• Required work
For each line of the data below, copy it if it holds the word "along".

********

[rev-vdW-DF2] alpha-CaF2: cell volume per atom = 13.6 Å³/atom [experiment: volume = 13.50 Å³/atom (100 K, diffraction)]
[MACE-MPA-0 (machine-learned potential)] InAlO3 in P63/mmc, +1% biaxial strain in the (0001) plane: cell volume per atom = 11.4 Å³/atom
[PET-MAD-S 1.6 (machine-learned potential)] PtSi in Fm-3m: cell volume per atom = 15.8 Å³/atom [experiment: PtSi (Pnma): volume = 14.79 Å³/atom (diffraction)]
[PET-OMat-S (machine-learned potential)] RuCo4Si10 in I4/mmm, -1% biaxial strain in the (001) plane: cell volume per atom = 13.2 Å³/atom
[GGA-PBEsol] Hf4Ni7Ge6 in Im-3m, +0.8% uniaxial strain along [001]: cell volume per atom = 14.1 Å³/atom
[LDA] InTe in P-6m2: cell volume per atom = 33.3 Å³/atom [experiment: InTe (Fm-3m): volume = 29.22 Å³/atom (diffraction)]
[GGA-PBEsol] YGa2 in P6/mmm: cell volume per atom = 20.2 Å³/atom [experiment: volume = 21.05 Å³/atom (diffraction)]
[SevenNet-0+D3(BJ) (machine-learned potential)] ordered In0.5Ga0.5Se in R3m, at 4 GPa: cell volume per atom = 24.6 Å³/atom
[SevenNet-0 (machine-learned potential)] monoclinic Ni3Se4, +1.5% biaxial strain in the (010) plane: cell volume per atom = 17.1 Å³/atom [experiment: unstrained Ni3Se4 (C2/m): volume = 16.79 Å³/atom (diffraction)]
[r²SCAN+SOC] CuSbSe2 in R-3m: cell volume per atom = 21.4 Å³/atom
[PET-OMat-S (machine-learned potential)] Ni4ZnO5 in Immm, -1.5% biaxial strain in the (001) plane: cell volume per atom = 9.4 Å³/atom
[PBE+D3(BJ)] MgSiN2 in P3m1, at 12 GPa: cell volume per atom = 10.1 Å³/atom
[r²SCAN] trigonal Te in P3121, -1% biaxial strain in the (0001) plane: cell volume per atom = 35.5 Å³/atom [experiment: unstrained Te (P3121): volume = 33.99 Å³/atom (diffraction)]
[r²SCAN] ordered Ga0.5In0.5As0.5Sb0.5 in P3m1, +0.75% biaxial strain in the (0001) plane: cell volume per atom = 29.1 Å³/atom
[RPBE] MgSiNSb in P3m1: cell volume per atom = 20.7 Å³/atom
[GGA-PBEsol] ordered Mg0.5Zn0.5 in Pm-3m, at 5 GPa: cell volume per atom = 16.0 Å³/atom
[GGA-PBEsol] pyrite-type RuS2 in Pa-3, +1.5% biaxial strain in the (001) plane: cell volume per atom = 14.8 Å³/atom [experiment: unstrained RuS2 (Pa-3): volume = 14.72 Å³/atom (diffraction)]
[PW91] GeHf3O8 in Pmmm: cell volume per atom = 12.2 Å³/atom
[LDA] SbSCl in Pnma: cell volume per atom = 22.9 Å³/atom
[PET-OMat-S (machine-learned potential)] Sb2CoFeO6 in R3: cell volume per atom = 12.3 Å³/atom
[GGA-PBE] ZnAl2O4 spinel, -0.8% biaxial strain in the (001) plane: cell volume per atom = 9.7 Å³/atom [experiment: unstrained ZnAl2O4 (Fd-3m): volume = 9.44 Å³/atom (diffraction)]
[AM05] cubic CsGeBr3 in Pm-3m: cell volume per atom = 33.9 Å³/atom
[GGA-PBEsol] CaCo2SnO6 in R32, at 6 GPa: cell volume per atom = 9.5 Å³/atom
[PET-OMat-S (machine-learned potential)] half-Heusler HfNiSn in F-43m: cell volume per atom = 18.9 Å³/atom [experiment: volume = 18.77 Å³/atom (diffraction)]
[GGA-PBE] ordered Ge0.75Sn0.25 in P-4m2: cell volume per atom = 26.9 Å³/atom
[PET-OMAD-S (machine-learned potential)] Al3As2Sb in I-4m2, +2% biaxial strain in the (001) plane: cell volume per atom = 25.3 Å³/atom
[PBE+U] Eu3STe2 in P-3m1: cell volume per atom = 33.3 Å³/atom
[MACE-MPA-0 (machine-learned potential)] Mg3S2Se in I-4m2: cell volume per atom = 24.6 Å³/atom
[r²SCAN] TaW in P2/m, +0.5% uniaxial strain along [100]: cell volume per atom = 16.8 Å³/atom
[r²SCAN] ordered In0.5Sc0.5N in Cm: cell volume per atom = 14.9 Å³/atom
[r²SCAN] ScP2S4I in P4/mmm, at 4.5 GPa: cell volume per atom = 22.8 Å³/atom
[GGA-PBEsol] HfTiV2O8 in Cmm2, -1% biaxial strain in the (010) plane: cell volume per atom = 10.3 Å³/atom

********

• Problem solution
[GGA-PBEsol] Hf4Ni7Ge6 in Im-3m, +0.8% uniaxial strain along [001]: cell volume per atom = 14.1 Å³/atom
[r²SCAN] TaW in P2/m, +0.5% uniaxial strain along [100]: cell volume per atom = 16.8 Å³/atom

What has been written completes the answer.